The last case shouldn't happen too often, but if we always wait for latex
to finish, that will unnecesarily increase latency.

I'm also thinking that some similar solution should be added for
chemical reactions.

Any opinions ?
Re: Question about current code [ In reply to ]
On Wed, Nov 27, 2002 at 02:50:24AM +0100, Tomasz Wegrzanowski wrote:
>How to integrate it with Wikipedia script ?
>
>Wikipedia script when rendering should find all <math>.*</math> in markup,
>call this program (which is very fast if images are already rendered)
>and get info provided by it to render a page. I'm not even sure what should
>that program return.

An easier to implement way is this: have a special page where you can
type in the TeX; when you hit "submit", it gets rendered, and saved as
the png file of a name you have specified. It would look like, and be
analogous to the image upload page. Then you could use the image
directly in your page, and any other page that is needed, and it would
save re-parsing and re-generating the image everytime someone views the
page.

Jonathan

--
Geek House Productions, Ltd.

Providing Unix & Internet Contracting and Consulting,
QA Testing, Technical Documentation, Systems Design & Implementation,
General Programming, E-commerce, Web & Mail Services since 1998

Phone: 604-435-1205
Email: djw@reactor-core.org
Webpage: http://reactor-core.org
Address: 2459 E 41st Ave, Vancouver, BC V5R2W2
Re: Question about current code [ In reply to ]
On Wed, Nov 27, 2002 at 01:13:11AM -0500, The Cunctator wrote:
>We would be best served by not duplicating the efforts of
>http://planetmath.org, a GFDL math encyclopedia.
>
>I recommend that Wikipedia either 1) not use Tex-graphics, and stick to
>what can be done with plain-jane wiki/HTML, or 2) integrate efforts with
>planetmath.org.

planetmath, alas, is not a Wiki. Totally different dynamic. I would be
happy to see Planetmath integrate with us.

Jonathan

--
Geek House Productions, Ltd.

Providing Unix & Internet Contracting and Consulting,
QA Testing, Technical Documentation, Systems Design & Implementation,
General Programming, E-commerce, Web & Mail Services since 1998

Phone: 604-435-1205
Email: djw@reactor-core.org
Webpage: http://reactor-core.org
Address: 2459 E 41st Ave, Vancouver, BC V5R2W2
Re: Question about current code [ In reply to ]
On Tue, 2002-11-26 at 22:12, Jonathan Walther wrote:
> On Wed, Nov 27, 2002 at 02:50:24AM +0100, Tomasz Wegrzanowski wrote:
> >How to integrate it with Wikipedia script ?
> >
> >Wikipedia script when rendering should find all <math>.*</math> in markup,
> >call this program (which is very fast if images are already rendered)
> >and get info provided by it to render a page. I'm not even sure what should
> >that program return.

We would be best served by not duplicating the efforts of
http://planetmath.org, a GFDL math encyclopedia.

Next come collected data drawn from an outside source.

Relaxed surfaces of Ta5N6 (P63/mcm)

Miller indices refer to the conventional cell with roughly a = 5.2 Å, c = 10.4 Å. A slab's termination, or an adsorbate's site, needn't be the most stable one. Unless it was free, the lattice is the bulk crystal's, which may come from another functional.

A (11-20) slab with N added as an adsorbate (N49Ta40), relaxed in r2SCAN with the first 44 atoms held:
89
Lattice="8.9811 0 0 0 10.4211 0 0 0 26.1826" pbc="T T F"
Ta 3.016 7.816 6.414
Ta 5.965 7.816 6.414
Ta 0 7.816 6.521
N 4.491 6.424 7.071
N 1.567 6.487 7.095
N 7.414 6.487 7.095
N 1.567 9.144 7.095
N 7.414 9.144 7.095
N 4.491 9.207 7.071
Ta 2.954 5.282 8.102
Ta 6.027 5.282 8.102
Ta 2.954 10.349 8.102
Ta 6.027 10.349 8.102
N 4.491 1.266 8.636
N 4.491 3.945 8.636
N 1.556 1.266 8.804
N 7.425 1.266 8.804
N 1.556 3.945 8.804
N 7.425 3.945 8.804
Ta 1.435 7.816 8.883
Ta 4.491 7.816 8.907
Ta 7.546 7.816 8.883
Ta 0 2.605 9.469
Ta 3.056 2.605 9.583
Ta 5.925 2.605 9.583
N 2.978 6.495 9.705
N 6.003 6.495 9.705
N 2.978 9.136 9.705
N 6.003 9.136 9.705
N 0 6.481 9.819
N 0 9.151 9.819
Ta 1.494 0.04 10.534
Ta 7.487 0.04 10.534
Ta 1.494 5.171 10.534
Ta 7.487 5.171 10.534
N 0 1.304 11.292
N 0 3.907 11.292
N 2.954 1.279 11.376
N 6.027 1.279 11.376
N 2.954 3.932 11.376
N 6.027 3.932 11.376
Ta 3.036 7.816 11.457
Ta 5.945 7.816 11.457
Ta 0 7.816 11.569
Ta 4.493 2.605 12.124
Ta 1.452 2.605 12.219
Ta 7.525 2.605 12.247
N 1.533 6.491 12.309
N 7.447 6.491 12.311
N 1.534 9.141 12.309
N 7.447 9.141 12.311
N 4.492 6.518 12.381
N 4.492 9.113 12.381
Ta 5.974 5.249 13.124
Ta 3.007 5.258 13.125
Ta 3.007 10.374 13.124
Ta 5.974 10.383 13.123
N 4.497 1.268 13.876
N 4.497 3.943 13.876
N 1.511 1.272 13.954
N 7.455 1.271 13.998
N 1.51 3.938 13.953
N 7.456 3.938 13.998
Ta 1.431 7.816 14.106
Ta 7.548 7.816 14.104
Ta 4.484 7.816 14.212
Ta 0 2.605 14.79
Ta 3.054 2.605 14.757
Ta 5.928 2.605 14.833
N 2.918 6.466 14.866
N 6.044 6.467 14.88
N 2.917 9.167 14.865
N 6.044 9.166 14.88
N 8.972 6.473 15.06
N 8.972 9.16 15.06
Ta 1.527 0.114 15.577
Ta 7.436 0.058 15.585
Ta 1.527 5.098 15.575
Ta 7.436 5.153 15.584
N 2.953 1.288 16.464
N 2.953 3.924 16.463
N 0.022 1.227 16.606
N 6.098 1.295 16.631
N 6.098 3.917 16.632
N 0.022 3.984 16.605
Ta 4.346 2.606 17.304
Ta 7.53 2.606 17.262
Ta 1.6 2.606 17.43
N 3.013 2.607 18.722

I recommend that Wikipedia either 1) not use Tex-graphics, and stick to
what can be done with plain-jane wiki/HTML, or 2) integrate efforts with
planetmath.org.
Re: Question about current code [ In reply to ]
On Mit, 2002-11-27 at 07:13, The Cunctator wrote:

> We would be best served by not duplicating the efforts of
> http://planetmath.org, a GFDL math encyclopedia.
>
> I recommend that Wikipedia either 1) not use Tex-graphics, and stick to
> what can be done with plain-jane wiki/HTML, or 2) integrate efforts with
> planetmath.org.

Hi Cunc,

we should try to incorporate the PlanetMath material into Wikipedia, as
it's very much compatible with our mission statement. I for one welcome
Tomasz' hard work to bring more powerful math rendering features to
Wikipedia, regardless of what we do about PlanetMath.

Regards

Erik
--
FOKUS - Fraunhofer Insitute for Open Communication Systems
Project BerliOS - http://www.berlios.de
Re: Question about current code [ In reply to ]
On Wed, Nov 27, 2002 at 01:13:11AM -0500, The Cunctator wrote:
> On Tue, 2002-11-26 at 22:12, Jonathan Walther wrote:
> > On Wed, Nov 27, 2002 at 02:50:24AM +0100, Tomasz Wegrzanowski wrote:
> > >How to integrate it with Wikipedia script ?
> > >
> > >Wikipedia script when rendering should find all <math>.*</math> in markup,
> > >call this program (which is very fast if images are already rendered)
> > >and get info provided by it to render a page. I'm not even sure what should
> > >that program return.
>
> We would be best served by not duplicating the efforts of
> http://planetmath.org, a GFDL math encyclopedia.
>
> I recommend that Wikipedia either 1) not use Tex-graphics, and stick to
> what can be done with plain-jane wiki/HTML, or 2) integrate efforts with
> planetmath.org.

Neither of these two solutions would work well, nor would "upload pngs".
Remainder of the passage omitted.